▸ **EXERCISE**
The expected output is every line below, reproduced exactly.

▸ **DATA EXTRACT**
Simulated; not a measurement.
{"formula": "Ti3Cu4Al2", "space_group": "P-3m1", "property": "orbital make-up of the electronic states", "method": {"name": "r²SCAN, with Löwdin's projections of the states", "program": "our DFT code", "known_error": "In our tests on 61 crystals, our DFT code and VASP agreed within 0.05 eV on a centre and 1 point on a share nine times in ten, but another choice of orbitals often changes a share by 10 to 60% of itself, and typically moves a centre by 0.1 eV, or by 0.3 for an early metal's d and 0.7 for a metal's p."}, "notes": ["Our DFT code projects the states on free atoms' orbitals, made orthogonal by Löwdin's method, and our own script averages over energy, so counts and shares are approximate.", "A shell's centre is the mean energy of the middle 80% of its filled states, over all its element's atoms, and its marks are the means around their 10% and 90% points. Its count includes its share of the bonds, so a formally empty shell has one too.", "Energies are from the Fermi level, and states are counted down to −12 eV, or −17 for Ti 3d and Al 3p. A shell may have gaps between its marks, so its centre is a mean and needn't be a level. Weight in a distant band can pull a mark far out, and the centre too.", "Densities of states are of both spins, and are converged to about 5%, except beside narrow peaks and in dips. Those at the Fermi level are averaged over about 0.1 eV, so beside a steep edge they take in its tail.", "The rest of the states lies in shells that aren't named, such as most elements' outer s, or in no orbital, as between the atoms. Most metals' empty p shells aren't projected on, so their neighbours' counts and shares take in part of that weight.", "The remaining notes are on the crystal's structure and ground state.", "r²SCAN can give a metal moments that are too large, or that the real one lacks, and can choose the wrong order."], "caution": "The crystal's structure or ground state is in some doubt; see the notes after the results.", "values": {"filled_shells": {"Ti 3d": {"electrons_per_atom": 3.0, "centre_eV": -1.95, "lower_mark_eV": -4.8, "upper_mark_eV": -0.4}, "Cu 3d": {"electrons_per_atom": 9.7, "centre_eV": -3.81, "lower_mark_eV": -4.6, "upper_mark_eV": -2.7}, "Al 3p": {"electrons_per_atom": 2.9, "centre_eV": -3.29, "lower_mark_eV": -6.2, "upper_mark_eV": -1.0}}, "states_at_the_fermi_level_per_eV_per_atom": 0.32, "mean_states_per_eV_per_atom_in_ranges_from_the_fermi_level": {"−1.5 to 0 eV": 0.58, "−0.3 to 0 eV": 0.39, "0 to 0.3 eV": 0.43, "0 to 1.5 eV": 0.75}, "shares_at_the_fermi_level_percent": {"Ti 3d": 68, "Cu 3d": 10, "Al 3p": 8, "the rest": 14}, "states_at_the_fermi_level_per_eV_per_atom_of_its_element": {"Ti 3d": 0.65, "Cu 3d": 0.073, "Al 3p": 0.12}}, "structure": {"cell": {"a": 4.263, "c": 7.957}, "sites": [["Ti", "1a", 0, 0, 0], ["Ti", "2d", "1/3", "2/3", 0.4227], ["Cu", "2c", 0, 0, 0.3375], ["Cu", "2d", "1/3", "2/3", 0.0961], ["Al", "2d", "1/3", "2/3", 0.7782]], "relaxed_in": "r²SCAN", "starting_structure": "a calculated one from the Alexandria database"}, "ground_state": {"method": "r²SCAN", "program": "our DFT code", "energy_above_hull_meV_per_atom": 27, "magnetic_order": "antiferromagnetic", "kind_of_order_is_decided_in_this_method": false}, "notes_on_the_results": {"notes": ["Within 1.5 eV of the Fermi level the density of states, per eV and atom and averaged over about 0.1 eV, is highest (1.29) at +1.05 eV. Within 1.5 eV of the Fermi level it is lowest (0.32) at −0.05 eV.", "The remaining notes are on the crystal's structure and ground state.", "The magnetic order is undecided, since the lowest states are too close to rank with confidence."]}, "run_times": {"this_property": ["Our DFT code, r²SCAN single point with density of states (18 atoms, 300 k-points, 1,620-point k-mesh for the density of states, spin-polarised): 43 s on 16 vCPUs (AMD EPYC)."]}}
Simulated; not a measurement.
{"formula": "MnInCr4S8", "space_group": "F-43m", "property": "plasma frequency and Fermi velocity", "method": {"name": "r²SCAN", "program": "The DFT code and BoltzTraP2 26.3.1", "known_error": "In our tests on 28 metals, its plasma frequencies missed the measured ones by 13% in the median and were mostly too high, most of all in the magnets Fe and FeSn, at 1.7 and 2.6 times the measured."}, "notes": ["BoltzTraP2 interpolated the bands from 35 irreducible k-points. The sums over the Fermi surface are at 300 K, without spin–orbit coupling. The plasma frequency is Drude's, unscreened. All electrons are taken to have one mean free path λ, which isn't calculated. Correlations that make electrons heavier are left out.", "These are the figures of the magnetic order that is given, and can change much with that order.", "The remaining notes are on the crystal's structure and ground state.", "Without a U, r²SCAN can turn an insulating sulfide or selenide with moments into a metal, as r²SCAN did GaV₄S₈ in our tests, though most such metals had no gap in HSE06 either.", "r²SCAN can give a metal moments that are too large, or that the real one lacks, and can choose the wrong order."], "structure": {"cell": {"a": 10.21}, "sites": [["Mn", "4a", 0, 0, 0], ["In", "4c", 0.25, 0.25, 0.25], ["Cr", "16e", 0.6283, 0.6283, 0.6283], ["S", "16e", 0.3897, 0.3897, 0.3897], ["S", "16e", 0.8645, 0.8645, 0.8645]], "relaxed_in": "r²SCAN", "starting_structure": "a guess, made by putting other elements into another crystal's structure, and relaxing or resizing it with learned potentials"}, "values": {"plasma_frequency_eV": 2.02, "rms_fermi_velocity_1e5_m_per_s": 2.95, "resistivity_times_mean_free_path_1e-16_ohm_m2": 36.9, "spin_polarisation_of_current_percent": 53}, "ground_state": {"method": "r²SCAN", "program": "dft", "energy_above_hull_meV_per_atom": 11, "magnetic_order": "ferrimagnetic"}, "notes_on_the_results": {"notes": ["The mean plasma frequency is 1.77 eV for the majority spin and 0.97 eV for the minority spin, which add in squares. In these sums the two spins have 0.31 and 0.03 states per eV and atom, with root-mean-square velocities of 2.69 and 5.19 × 10⁵ m/s. With one relaxation time, the current's spin polarisation is 53%, in favour of the majority spin.", "The remaining notes are on the crystal's structure and ground state.", "The ground state's Fermi level lies about 0.8 eV above a gap of about 0.7 eV, with 1 electron between them for every 14 atoms."]}, "run_times": {"this_property": ["r²SCAN single point with band energies, 3 runs (14 atoms, 7×7×7 k-mesh, spin-polarised): from 17 s (bands at 20 k-points) to 91 s (bands at 320 k-points) on 16 vCPUs (AMD EPYC), summing to 2.1 min.", "BoltzTraP2, band interpolation and Boltzmann transport, 2 runs (14 atoms, 8 bands): 3 s (20 irreducible k-points) and 3 s (35 irreducible k-points) on 4 vCPUs (AMD EPYC).", "Together these used 34 vCPU-minutes."]}}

▸ **COMPLETED TASK**
Simulated; not a measurement.
{"formula": "Ti3Cu4Al2", "space_group": "P-3m1", "property": "orbital make-up of the electronic states", "method": {"name": "r²SCAN, with Löwdin's projections of the states", "program": "our DFT code", "known_error": "In our tests on 61 crystals, our DFT code and VASP agreed within 0.05 eV on a centre and 1 point on a share nine times in ten, but another choice of orbitals often changes a share by 10 to 60% of itself, and typically moves a centre by 0.1 eV, or by 0.3 for an early metal's d and 0.7 for a metal's p."}, "notes": ["Our DFT code projects the states on free atoms' orbitals, made orthogonal by Löwdin's method, and our own script averages over energy, so counts and shares are approximate.", "A shell's centre is the mean energy of the middle 80% of its filled states, over all its element's atoms, and its marks are the means around their 10% and 90% points. Its count includes its share of the bonds, so a formally empty shell has one too.", "Energies are from the Fermi level, and states are counted down to −12 eV, or −17 for Ti 3d and Al 3p. A shell may have gaps between its marks, so its centre is a mean and needn't be a level. Weight in a distant band can pull a mark far out, and the centre too.", "Densities of states are of both spins, and are converged to about 5%, except beside narrow peaks and in dips. Those at the Fermi level are averaged over about 0.1 eV, so beside a steep edge they take in its tail.", "The rest of the states lies in shells that aren't named, such as most elements' outer s, or in no orbital, as between the atoms. Most metals' empty p shells aren't projected on, so their neighbours' counts and shares take in part of that weight.", "The remaining notes are on the crystal's structure and ground state.", "r²SCAN can give a metal moments that are too large, or that the real one lacks, and can choose the wrong order."], "caution": "The crystal's structure or ground state is in some doubt; see the notes after the results.", "values": {"filled_shells": {"Ti 3d": {"electrons_per_atom": 3.0, "centre_eV": -1.95, "lower_mark_eV": -4.8, "upper_mark_eV": -0.4}, "Cu 3d": {"electrons_per_atom": 9.7, "centre_eV": -3.81, "lower_mark_eV": -4.6, "upper_mark_eV": -2.7}, "Al 3p": {"electrons_per_atom": 2.9, "centre_eV": -3.29, "lower_mark_eV": -6.2, "upper_mark_eV": -1.0}}, "states_at_the_fermi_level_per_eV_per_atom": 0.32, "mean_states_per_eV_per_atom_in_ranges_from_the_fermi_level": {"−1.5 to 0 eV": 0.58, "−0.3 to 0 eV": 0.39, "0 to 0.3 eV": 0.43, "0 to 1.5 eV": 0.75}, "shares_at_the_fermi_level_percent": {"Ti 3d": 68, "Cu 3d": 10, "Al 3p": 8, "the rest": 14}, "states_at_the_fermi_level_per_eV_per_atom_of_its_element": {"Ti 3d": 0.65, "Cu 3d": 0.073, "Al 3p": 0.12}}, "structure": {"cell": {"a": 4.263, "c": 7.957}, "sites": [["Ti", "1a", 0, 0, 0], ["Ti", "2d", "1/3", "2/3", 0.4227], ["Cu", "2c", 0, 0, 0.3375], ["Cu", "2d", "1/3", "2/3", 0.0961], ["Al", "2d", "1/3", "2/3", 0.7782]], "relaxed_in": "r²SCAN", "starting_structure": "a calculated one from the Alexandria database"}, "ground_state": {"method": "r²SCAN", "program": "our DFT code", "energy_above_hull_meV_per_atom": 27, "magnetic_order": "antiferromagnetic", "kind_of_order_is_decided_in_this_method": false}, "notes_on_the_results": {"notes": ["Within 1.5 eV of the Fermi level the density of states, per eV and atom and averaged over about 0.1 eV, is highest (1.29) at +1.05 eV. Within 1.5 eV of the Fermi level it is lowest (0.32) at −0.05 eV.", "The remaining notes are on the crystal's structure and ground state.", "The magnetic order is undecided, since the lowest states are too close to rank with confidence."]}, "run_times": {"this_property": ["Our DFT code, r²SCAN single point with density of states (18 atoms, 300 k-points, 1,620-point k-mesh for the density of states, spin-polarised): 43 s on 16 vCPUs (AMD EPYC)."]}}
Simulated; not a measurement.
{"formula": "MnInCr4S8", "space_group": "F-43m", "property": "plasma frequency and Fermi velocity", "method": {"name": "r²SCAN", "program": "The DFT code and BoltzTraP2 26.3.1", "known_error": "In our tests on 28 metals, its plasma frequencies missed the measured ones by 13% in the median and were mostly too high, most of all in the magnets Fe and FeSn, at 1.7 and 2.6 times the measured."}, "notes": ["BoltzTraP2 interpolated the bands from 35 irreducible k-points. The sums over the Fermi surface are at 300 K, without spin–orbit coupling. The plasma frequency is Drude's, unscreened. All electrons are taken to have one mean free path λ, which isn't calculated. Correlations that make electrons heavier are left out.", "These are the figures of the magnetic order that is given, and can change much with that order.", "The remaining notes are on the crystal's structure and ground state.", "Without a U, r²SCAN can turn an insulating sulfide or selenide with moments into a metal, as r²SCAN did GaV₄S₈ in our tests, though most such metals had no gap in HSE06 either.", "r²SCAN can give a metal moments that are too large, or that the real one lacks, and can choose the wrong order."], "structure": {"cell": {"a": 10.21}, "sites": [["Mn", "4a", 0, 0, 0], ["In", "4c", 0.25, 0.25, 0.25], ["Cr", "16e", 0.6283, 0.6283, 0.6283], ["S", "16e", 0.3897, 0.3897, 0.3897], ["S", "16e", 0.8645, 0.8645, 0.8645]], "relaxed_in": "r²SCAN", "starting_structure": "a guess, made by putting other elements into another crystal's structure, and relaxing or resizing it with learned potentials"}, "values": {"plasma_frequency_eV": 2.02, "rms_fermi_velocity_1e5_m_per_s": 2.95, "resistivity_times_mean_free_path_1e-16_ohm_m2": 36.9, "spin_polarisation_of_current_percent": 53}, "ground_state": {"method": "r²SCAN", "program": "dft", "energy_above_hull_meV_per_atom": 11, "magnetic_order": "ferrimagnetic"}, "notes_on_the_results": {"notes": ["The mean plasma frequency is 1.77 eV for the majority spin and 0.97 eV for the minority spin, which add in squares. In these sums the two spins have 0.31 and 0.03 states per eV and atom, with root-mean-square velocities of 2.69 and 5.19 × 10⁵ m/s. With one relaxation time, the current's spin polarisation is 53%, in favour of the majority spin.", "The remaining notes are on the crystal's structure and ground state.", "The ground state's Fermi level lies about 0.8 eV above a gap of about 0.7 eV, with 1 electron between them for every 14 atoms."]}, "run_times": {"this_property": ["r²SCAN single point with band energies, 3 runs (14 atoms, 7×7×7 k-mesh, spin-polarised): from 17 s (bands at 20 k-points) to 91 s (bands at 320 k-points) on 16 vCPUs (AMD EPYC), summing to 2.1 min.", "BoltzTraP2, band interpolation and Boltzmann transport, 2 runs (14 atoms, 8 bands): 3 s (20 irreducible k-points) and 3 s (35 irreducible k-points) on 4 vCPUs (AMD EPYC).", "Together these used 34 vCPU-minutes."]}}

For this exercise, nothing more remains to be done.